Good morning! Here’s what’s up.
Clips ✂️
SEC Charges Former Attorney at U.S.-Based Global Law Firm with Insider Trading
The Securities and Exchange Commission today announced insider trading charges against Romero Cabral da Costa Neto for trading based on material, nonpublic information concerning a client of the global law firm where he worked as a visiting attorney from Brazil.
According to the SEC’s complaint, in 2023, during Costa’s one-year term of employment as a visiting attorney at the law firm, he accessed confidential information about the law firm’s work on the biopharmaceutical company Swedish Orphan Biovitrum AB’s acquisition of CTI BioPharma Corp. (CTIC). The complaint alleges that, on May 9, 2023, the day before the deal was publicly announced, Costa purchased more than 10,000 shares of CTIC. He then allegedly sold those shares in violation of securities laws and the firm’s policies, including its policy against insider trading, on the day of the announcement, realizing a profit of more than $42,000. In addition to CTIC, Costa traded in the securities of several other issuers represented by the law firm, close in time to material announcements by those companies.

What is required |
Answer the following from the text on the SEC insider trading charges.
(a) In what capacity did Romero Cabral da Costa Neto work at the law firm?
(b) On what date did he buy more than 10,000 shares of CTIC?
(c) What profit did he allegedly realize by selling those shares?

Material provided |
Estimates, from a fitted model

Li0.85Cs0.15InO2 (lithium cesium indium oxide) shows an ML-estimated thermal conductivity of around 8.8 W m⁻¹ K⁻¹.
Sr4NiP (strontium nickel phosphide) datasheet
ML-estimated thermal conductivity (typ.): 1.73 W/mK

# ML estimates (not simulated directly)

ML-r²SCAN predicts that Mo$_{3}$Ge on an AlP(001) substrate has an interface energy of 1.41 J/m². ML-r²SCAN gives CoSi$_{2}$ on a GaSb(110) substrate an interface energy of 1.33 J/m². ML-r²SCAN gives TiAl3 on Si(111), with segregated N an interface energy of 0.48 J/m². ML-r²SCAN predicts that Au2Ga on SiGe(001) has an interface energy of 0.45 J/m². ML-r²SCAN predicts that WN on AlP(110) has an interface energy of -1.05 J/m². ML-r²SCAN predicts that Hf$_{2}$Si on an AlN(000$\bar{1}$) substrate has an interface energy of 2.02 J/m². ML-r²SCAN predicts that Re$_{2}$P on an AlSb(110) substrate has an interface energy of 1.26 J/m². ML-r²SCAN predicts that Bi on a ZnSe(110) substrate has an interface energy of 0.59 J/m². ML-r²SCAN gives RhAs on InAlAs2(110) an interface energy of 0.66 J/m². ML-r²SCAN gives Sc on a Ge(001) substrate an interface energy of -3.28 J/m². ML-r²SCAN gives Zr$_{3}$Co on an AlN(000$\bar{1}$) substrate an interface energy of 1.37 J/m². ML-r²SCAN gives Ti$_{3}$Sb on a ZnSe(110) substrate an interface energy of -0.03 J/m².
Output of a DFT surrogate for real and hypothetical materials (not simulated directly).

When Rb2Sr2ScAg2Sb3Se10 (P2/m) is calculated with ML-r2SCAN+rVV10 shifted to the HSE06 gap, the refractive index at 589 nm is 3.93.

We ran ML-r²SCAN on Ni₉Mg₂Zr (R3̄m, No. 166) and found that its mean interband ε2 from 800 to 2500 nm is 55.4.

Learned estimates of DFT results for known or invented materials (not first-principles results)

ML-DFT (r2SCAN) run on RbHSeO4 in P21/m finished: mh* = 14 m_0
ML-r2SCAN+rVV10 run on CsCuHfS3 in P21/m finished: mh* = 1.2 m_0
ML-r2SCAN+rVV10 run on chloroaniline in Pnma finished: mh* = 5 m_0
ML-DFT (r2SCAN) run on C₃H₇N₅O₆ in P-1 finished: mh* = 10 m_0
ML-DFT (r2SCAN) run on mercury hydroxyfluoride in P2₁2₁2₁ finished: mh* = 2.4 m_0
ML-DFT (r2SCAN) run on Rb₆Th₂SnPd₃O₁₁ in Immm finished: mh* = 2.4 m_0
ML-DFT (r2SCAN) run on MgB2O3F2 in P21 finished: mh* = 7 m_0
ML-DFT (r2SCAN) run on Y₂CSe in R-3m finished: mh* = 0.4 m_0
ML-r2SCAN+rVV10 run on C₄H₁₄N₂O₆S₂Zn in C2/c finished: mh* = 8 m_0
ML-r2SCAN+rVV10 run on Cs₆Mg₄CdTe₃Se₅ in C2 finished: mh* = 2.8 m_0
ML-r2SCAN+U run on olivine-type CaMnGeO₄ finished: mh* = 10 m_0
ML-r2SCAN+rVV10 run on GeAsH in P3m1 finished: mh* = 0.4 m_0
ML-r2SCAN+rVV10 run on CsY₅S₈ in P2₁ finished: mh* = 1.6 m_0
ML-DFT (r2SCAN) run on In9Tc2Bi3O24 in R-3 finished: mh* = 6 m_0
ML-r2SCAN+U run on Sr₂WMoO₆ in P2₁/c finished: mh* = 2.3 m_0
ML-DFT (r2SCAN) run on AlSiAs in P3m1 finished: mh* = 0.5 m_0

Approximate values from a learned model for possibly hypothetical materials.

ML-r2SCAN meta-GGA gives rhombohedral Ir3ScSi7 [R-3c] an absorption of a small sphere in water (400 to 700 nm) of 6.4 μm²/μm³.
ML-r2SCAN meta-GGA gives triclinic Ga3Sc2Zn3 [P-1] an absorption of a small sphere in water (400 to 700 nm) of 13 μm²/μm³.
ML-r2SCAN meta-GGA predicts that tetragonal As4Ca2Cu3Zn [P-4m2] has an absorption of a small sphere in water (400 to 700 nm) of 12 μm²/μm³.
ML-r2SCAN meta-GGA predicts that tetragonal Al5Fe3NiPd5 [P4/mmm] has an absorption of a small sphere in water (400 to 700 nm) of 21 μm²/μm³.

ML estimates for possibly hypothetical materials (not first-principles results).

Q: What does an ML model of a learned potential give for La2O3-doped SiO2 glass (13 mol% La2O3)?
A: The ρ is 3.2 g/cm³.

Task: estimate the ML-r2SCAN+rVV10 result for Ag49Ti28Se23 glass (remark: a learned potential made the glass).
Answer: elastic modulus (E) 59 GPa

Q: What does ML-r2SCAN+rVV10 with HSE06 band edges give for Immm CsO(011) on R-3m CaCN2(01-12)?
A: The barrier height for holes going from CsO to CaCN2 is 2.9 eV.

Task: estimate the ML model of a learned potential result for amorphous Sr51Si37Ta12 oxynitride with 15% N.
Answer: ρ 4.4 g/cm³

Q: What does ML-HSE06 give for a Cl-for-O substitution (ClO) in orthorhombic AgAlO2 (Pna21) (remark: further charges may be stable)?
A: The transition level ε(0/-) measured from the VBM is 2.6 eV.

Q: What does ML-r2SCAN+rVV10 with HSE06 band edges give for a cubic CoAl(110)/tetragonal Sr3SiO5(101) Schottky contact (remark: this method failed a lab check)?
A: The Φ_Bn is 2.5 eV.

Task: estimate the ML-r2SCAN+rVV10 result for the tetragonal PbClF(001)/orthorhombic CrB(111) interface, fit 4 (remark: this method failed a lab check).
Answer: separation work 0.6 J/m^2

Task: estimate the ML-r2SCAN result for SiO2-Ta2O5-Sc2O3 glass (molar ratio 82.4:14.7:2.9) (remark: a learned potential made the glass).
Answer: ΔE_form -3.0 eV per atom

crystal	symmetry	theory	effective mass of a hole (m*h) [m_0]
SrAg2FeV2O8	C2/c	ML-r2SCAN+U	8.2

Approximate values from a learned model:

ML-DFT-r2SCAN gives the (010) surface of Ag2ZnSiSe4 in Pc (from the bulk band edges) an electron affinity (EA) of 4.4 eV.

Predictions of a model fitted to DFT for known or invented materials (not first-principles results).

With ML-r2SCAN+rVV10, we obtain for amorphous Hf61Al33Lu6 oxide (remark: a learned potential made the glass) an E-modulus of 151 GPa. Calculations on Mg4SSe3 (R-3m) with ML-r²SCAN yield a r2SCAN high-frequency relative permittivity of 5.6. Calculations on the (0001) facet of Al₂VHf₃N₂ (P3m1) with ML-r²SCAN yield a surface formation energy of 2.2 J m⁻². With ML-r²SCAN, we obtain for TaPd6 (R-3m) an E_f of -0.3 eV atom⁻¹. Calculations on WN deposited on c-BN(001) with ML-r²SCAN yield an interfacial energy σ of 1.3 J m⁻². Calculations on N vacancy in As3N5 (C2/c) with ML-HSE06 (remark: further charges may be stable) yield an ε(0/−) − Ev of 1.8 eV. With ML-r²SCAN, we obtain for a neutral Ca vacancy in CaZn2B2 (Fddd) (Ca-rich) a formation energy E_f of 3.2 eV. Calculations on MnSb4TeS6 (C2/m) with ML-r2SCAN+rVV10 yield a hole effective mass of 0.7 m₀.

Estimates, from a fitted model

Each compound, then its ML-estimated lattice constant c [nm]
Sr₃CsTaO₆ (R3̄c) = 1.716
TmAsS4 (I41/amd) = 0.925
Ba₅Er₂TiAl₂O₁₃ (P6₃/mmc) = 1.259
CdO2 (R3m) = 0.851
Ca2YB3O8 (P4/mmm) = 0.758
Ho26Ru8Sn9 (P4/mbm) = 0.671
CeNiAl₄Si₂ (P4/mmm) = 1.132
Yb₃AlFeO₇ (P6₃) = 0.705
RbPbGaF6 (P-31c) = 0.864
RbNi₂S₂ (I4/mmm) = 1.380
Y₀.₀₈Ca₀.₉₂CdSi (P6̄2m) = 0.563
CuGa₀.₃In₀.₇Te₂ (I4̄2d) = 1.277
Nb₃RhSe₅.₅₂O₀.₄₈ (P6₃22) = 1.280
HgRb₂ (P6₃/mmc) = 1.092
Y₃Fe₃B₂Ir₁₀ (P6/mmm) = 0.4410
HoFe₁₀.₄₁Mo₁.₅₉ (I4/mmm) = 0.530
SrSmCuSbO₅ (P4bm) = 0.977
TbNi₄B₆Rh₉ (P4₂/nmc) = 0.567
ZrN4O12 (P4/n) = 0.752
DySb₆V₆ (P6/mmm) = 0.656
Ho2Ga (I4/mcm) = 0.617
CuSiS₃ (R3̄) = 1.562
KCa₃Os₂O₉ (P6₃/mmc) = 1.220
Li5Ge3 (P63/mcm) = 0.891
Ti₂VS (P6₃/mmc) = 0.857
TiMn₀.₁₅Ir₂.₈₅B₂ (P6̄2m) = 0.2984
K₆MnO₄ (P6₃mc) = 0.796
Ca₀.₄La₀.₆NiB₀.₉₇N₀.₉₄ (P4/nmm) = 0.993
CuMnF6 (R-3) = 1.302
NaAgNiF₆ (P3̄1c) = 1.014
Rh₁.₁₅₉Co₀.₀₆₁Te₂ (P3̄m1) = 0.761
Ti₀.₄₂Zr₀.₅₈Te₂ (P3̄m1) = 0.804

Result of the exercise |
(a) As a visiting attorney from Brazil.
(b) May 9, 2023.
(c) More than $42,000.